[Document passage — start]

Bias in assessment is one which favours a student or students over others based on factors other than the key knowledge, skills and understandings of the student in the unit. Bias plays a role in how inferences are drawn, and so to make assessment more principled teachers need to recognise, “that our characterisations of students are inferences and that, by their very nature, inferences are uncertain and also subject to unintentional biases.” Bennett (2011, p.18). Bias can be evident in the construction of assessment tasks which means that teachers need to design assessment with, for example, gender, socio-economic and cultural considerations in mind in order to be able to make valid inferences from the data.

The most common way bias is caused by classroom teachers in assessment is through assumptions of background knowledge or the privileging of certain types of background knowledge (OECD, 2013). An individual assessment task may require a level of background knowledge to fully engage with, teachers should be aware of this and allow easy access to this information to lessen the impact of advantage or disadvantage and to not compound this advantage or disadvantage in other assessment items. The Illinois Guiding Principles of Assessment (2015) highlights the importance of classroom assessment practices being responsive to and respectful of the cultural and linguistic diversity of students and mentions unnecessary linguistic complexity as an example of bias. The NSW Centre for Education Statistics & Evaluation (2015) refers to assessment that does not “tacitly or explicitly privilege students from high socio-economic backgrounds” (p.6).

Under the Disability Standards for Education (2005) teachers are required to make reasonable adjustments to assessment for students with a disability. Reasonable adjustments are ones that maintain the assessment of a student against the Achievement Standards, unit goals and unit content descriptions of the unit while mitigating the effect of a disability on the assessment. Identifying the key knowledge, skills and understandings is an essential component to ensure that the validity of the assessment is maintained.

Formal assessment in senior secondary should assess the student’s objective performance and not incorporate judgements of character, effort, behaviour or potential (Hanover Research, 2011). This can be difficult for some teachers. Teachers can, however, take steps to ensure these unconscious biases do not cloud their objective judgement such as transparent and explicit marking schemes and marking processes, deidentified student assessment, or having teachers not teaching the unit as markers of assessment (Stevens, Ructtinger, Liyanage & Crawford, 2017; Masters & Forster, 1996).

[Document passage — finish]

- [Work to be completed]:
Decide whether each of these statements agrees with the passage on bias in assessment, answering yes or no and quoting the words that settle it.
1. Formal assessment in senior secondary should take a student's effort into account.
2. Unnecessary linguistic complexity is mentioned as an example of bias.
3. Teachers may choose whether to make reasonable adjustments to assessment for students with a disability.

[The data — start]

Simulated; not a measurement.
{"formula": "Y3Si5", "space_group": "Fdd2", "property": "plasma frequency and Fermi velocity", "method": {"name": "r²SCAN", "program": "The DFT code and BoltzTraP2 26.3.1", "known_error": "In our tests on 28 metals, its plasma frequencies missed the measured ones by 13% in the median and were mostly too high, most of all in the magnets Fe and FeSn, at 1.7 and 2.6 times the measured."}, "notes": ["BoltzTraP2 interpolated the bands from 790 irreducible k-points. The sums over the Fermi surface are at 300 K, without spin–orbit coupling. The plasma frequency is Drude's, unscreened. All electrons are taken to have one mean free path λ, which isn't calculated. Correlations that make electrons heavier are left out."], "caution": "The crystal's structure or ground state is in some doubt; see the notes after the results.", "values": {"plasma_frequency_eV": 2.56, "rms_fermi_velocity_1e5_m_per_s": 3.54, "resistivity_times_mean_free_path_1e-16_ohm_m2": 28.5, "lowest_plasma_frequency_eV": 2.13, "highest_plasma_frequency_eV": 3.12, "resistivity_times_mean_free_path_along_best_axis_1e-16_ohm_m2": 20.9, "resistivity_times_mean_free_path_along_worst_axis_1e-16_ohm_m2": 37.2}, "structure": {"cell": {"a": 5.658, "b": 16.945, "c": 13.466}, "sites": [["Y", "8a", 0, 0, 0], ["Y", "16b", -0.0002, 0.1687, 0.5046], ["Si", "8a", 0, 0, 0.4362], ["Si", "16b", 0.0135, 0.3358, 0.5867], ["Si", "16b", 0.0224, 0.1738, 0.9117]], "relaxed_in": "r²SCAN", "starting_structure": "a calculated one from the Alexandria database"}, "ground_state": {"method": "r²SCAN", "program": "dft", "energy_above_hull_meV_per_atom": 7, "magnetic_order": "none"}, "notes_on_the_results": {"notes": ["The plasma frequency is 3.12 eV along b, 2.33 along a and 2.13 along c, with a root mean square of 2.56.", "The resistivity times λ is 20.9 × 10⁻¹⁶ Ω m² along b, 33.0 along a and 37.2 along c, with a harmonic mean of 28.5.", "The remaining notes are on the crystal's structure and ground state.", "The crystal lies 7 meV per atom above another structure of this formula, one from our own calculations in space group P-62c."]}, "run_times": {"this_property": ["r²SCAN single point with band energies, 7 runs (16 atoms, 160 k-points): from 21 s (bands at 57 k-points) to 74 s (bands at 790 k-points) on 16 vCPUs, summing to 4.6 min.", "BoltzTraP2, band interpolation and Boltzmann transport, 4 runs (16 atoms, 6 bands): from 3 s (57 irreducible k-points) to 5 s (790 irreducible k-points) on 4 vCPUs (AMD EPYC), summing to 15 s.", "Together these used 75 vCPU-minutes."]}}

[The data — finish]

- [Answer to the exercise]:
1. No: "should assess the student’s objective performance and not incorporate judgements of character, effort, behaviour or potential"
2. Yes: "mentions unnecessary linguistic complexity as an example of bias"
3. No: "teachers are required to make reasonable adjustments to assessment for students with a disability"